These are a few of my scariest things . . .

I have been challenged by a friend to write more, and to prompt me (and a few others) she gave us assignments. This week, every day I am supposed to write something, anything, on what scares me. All day today I have been ducking the assignment, because it's so personal for me. But I promised, so here goes . . .


I have always been a talker. In middle school I talked, trying to impress; in high school I talked to hide my fear; in college I talked because isn't that what college is about? I talked about politics and philosophy and music and art and traveling and dreams and fears. I talked to anyone who would listen, and many who didn't really want to, but had no choice.
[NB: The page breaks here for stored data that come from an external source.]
DFT results

Task: estimate the r2SCAN+SOC result for a neutral boron interstitial in Hf₃C₂Sn MAX phase (36-atom simulation cell, with respect to the elemental phases) (remark: doubtful: it includes the strain energy of another functional's geometry).
Answer: formation energy 2.9 eV

Q: What does TM give for TiMoCo3Pt3 in P-4m2?
A: The density of states within about 0.4 eV of the Fermi level is 0.804 states/eV per atom, the spin polarisation near the Fermi level is -30.95 % and the largest spin moment on one atom is 1.629 μB.

Q: What does PBEsol+DMFT give for a neutral xenon interstitial in trigonal BaMnZnF₆ in P312 (calculated in a cell of 27 atoms)?
A: The largest lasting moment of a d shell in the paramagnet is 4.912 μB and the largest instantaneous moment of a d shell is 4.921 μB.

Task: estimate the PBEsol result for triclinic KHSe₃ in P1̄.
Answer: volume 25 Å³ per atom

Somewhen along the way, I slowed down. I stopped talking during movies. I practiced listening at coffee houses. I began focusing on the unsaid that happens between words. I learned to hear. And I became embarrassed about how much I had spoken. All along I had talked about me and me and me and me. None of the talking had gotten me anywhere. I didn't have many friends. I wasn't invited to parties. So I tried listening. I listened to heartaches and triumphs. I listened to secrets and facts. I listened until people would call me just to to talk, because they knew I would listen.

I felt important when I talked. I felt needed when I listened.
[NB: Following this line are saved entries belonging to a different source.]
| crystal | space group | case | functional | remark | result | measured |
|---|---|---|---|---|---|---|
| TaAsI | P6̄m2, no. 187 | - | DFT (LDA) | - | volume 21.9 Å³/atom | - |
| Ta₂TiCo₉ | P3̄m1, no. 164 | - | DFT-PBE | - | volume 11.8 Å³/atom | - |
| HfMo₂N₃ | C2/m, no. 12 | - | DFT-r2SCAN | - | shortest distance from Hf to its first shell of neighbours 2.186 Å; longest distance from Hf to its first shell of neighbours 2.277 Å | - |
| calcium stannate | Pm3̄m, no. 221 | same cell size and shape as SrSnO₃ | DFT-PBE | without LO-TO splitting | highest zone-center phonon 657 cm-1 | - |
| CdMnO₂ | P3m1, no. 156 | same cell size and shape as CdZnO₂ | DFT (LDA) | - | density of states within about 0.4 eV of the Fermi level 0.231 states/eV per atom; spin polarisation near the Fermi level 36.05 %; largest spin moment on one atom 4.451 μB | - |
| ZrSSe | - | sheet | DFT-r2SCAN | doubtful | electron affinity 5.08 eV | - |
| fluorite titanium dioxide | Fm3̄m, no. 225 | - | DFT-PBEsol | - | formation energy -2.86 eV/atom | TiO2 (phase not stated): formation enthalpy -944.7 kJ/mol (298 K) |
| GeSb₂Se₄ | - | sheet, uniaxially strained in-plane by -2%, normal to a shortest lattice vector | DFT (LDA) | doubtful | ionization potential 4.82 eV | - |
| YPd₃N₂I₂ | Cc, no. 9 | -4.5% isotropic strain within the (001) plane | SevenNet-l3i5 (machine-learned potential) | - | mean in-plane stress, positive in tension -1.141 GPa | - |
| TaMo | Cmmm, no. 65 | +1.5% isotropic strain within the (100) plane | DFT-PBE | - | lowest optical phonon at the zone centre (negative if imaginary) 162.6 cm⁻¹ | - |
| Ba₂ZrTiO₆ | P4/mmm, no. 123 | uniaxial [001] strain of +0.8% | DFT-PBEsol | - | lattice constant a 4.092 Å; lattice constant c 8.194 Å; density 6.168 g/cm³; mean distance to the nearest neighbour 2.175 Å; shortest distance from Zr to its first shell of neighbours 2.046 Å; longest distance from Zr to its first shell of neighbours 2.146 Å | - |
| In₃AlP₃As | P3m1, no. 156 | - | DFT (LDA) | - | electron effective mass 0.05 m_e | - |
| SnGeSi₁₄ | P4̄2m, no. 111 | - | optB88-vdW | - | theoretical smallest direct gap 0.401 eV | - |
| MgZnO2 | P-4m2 | -1.5% biaxial strain in the (001) plane | rigid-ion Morse (force field) | - | volume 11.8 Å³/atom | - |
| baddeleyite-type hafnium oxide | - | strained +1.8% in shear between [001] and [010] | optB88-vdW | - | electron effective mass 1.49 m_e | - |
| TaNb₂C₃ | P3̄m1, no. 164 | -1.6% isotropic strain within the (0001) plane | DFT-PBE | - | volume 11.0 Å³/atom | - |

The problem is, lately I have been doing neither. I have become untethered, and my fear is that I am becoming irrelevant, and therefore invisible. I am fading, becoming a background person. Some people are the center of attention. They have charisma and shine with a particular light. Others are like movie extras. They are necessary to make the shot complete, but they blend into the background. They are invisible to the story. They are familiar and comforting in their presence, but their absence doesn't have a real impact. In fact, during the important moments, their presence is intrusive and unwelcome. 
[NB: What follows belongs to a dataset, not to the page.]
Within PBEsol, Y3ScPt4Bi4 [P-43m] is found to have a G$_{Hill}$ of 46.43 GPa, an E$_{VRH}$ of 120.9 GPa, a maximum phonon frequency at Γ (simulation cell) of 204.1 cm-1, a ΔE$_{mix}$ vs. F$\bar{4}$3m YPtBi and F$\bar{4}$3m ScPtBi of 5.785 meV per atom, a Poisson's ratio from the Hill-averaged bulk and shear moduli of 0.302 and a polycrystalline longitudinal sound velocity of 3.833 km/s.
First-principles data

formula	space group	case	functional	remark	heat of solution without zero-point correction [eV]
Mo	Im-3m	B trapped at a vacancy, B next to 13 Mo, including the vacancy's formation, B taken from α-rhombohedral B	RPBE on rescaled r²SCAN geometries	not checked against measurements	1.95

I don't know how to fix this. I wish I could take a potion and become charismatic. I tried making myself relevant through volunteer work and community activism. I do my best to be a good neighbor, and I reach out the hand of friendship to pretty much everyone. But being useful is not the same as being a friend, and my outstretched hand is often ignored. So I retreat, finding myself hiding in books like I did 30 years ago, and, now, writing. At least with the internet I know my voice will not fade, no matter how ghostly I become.




2 comments:

  1. Untethered, exactly. This is so good, and describes how I am beginning to feel as well.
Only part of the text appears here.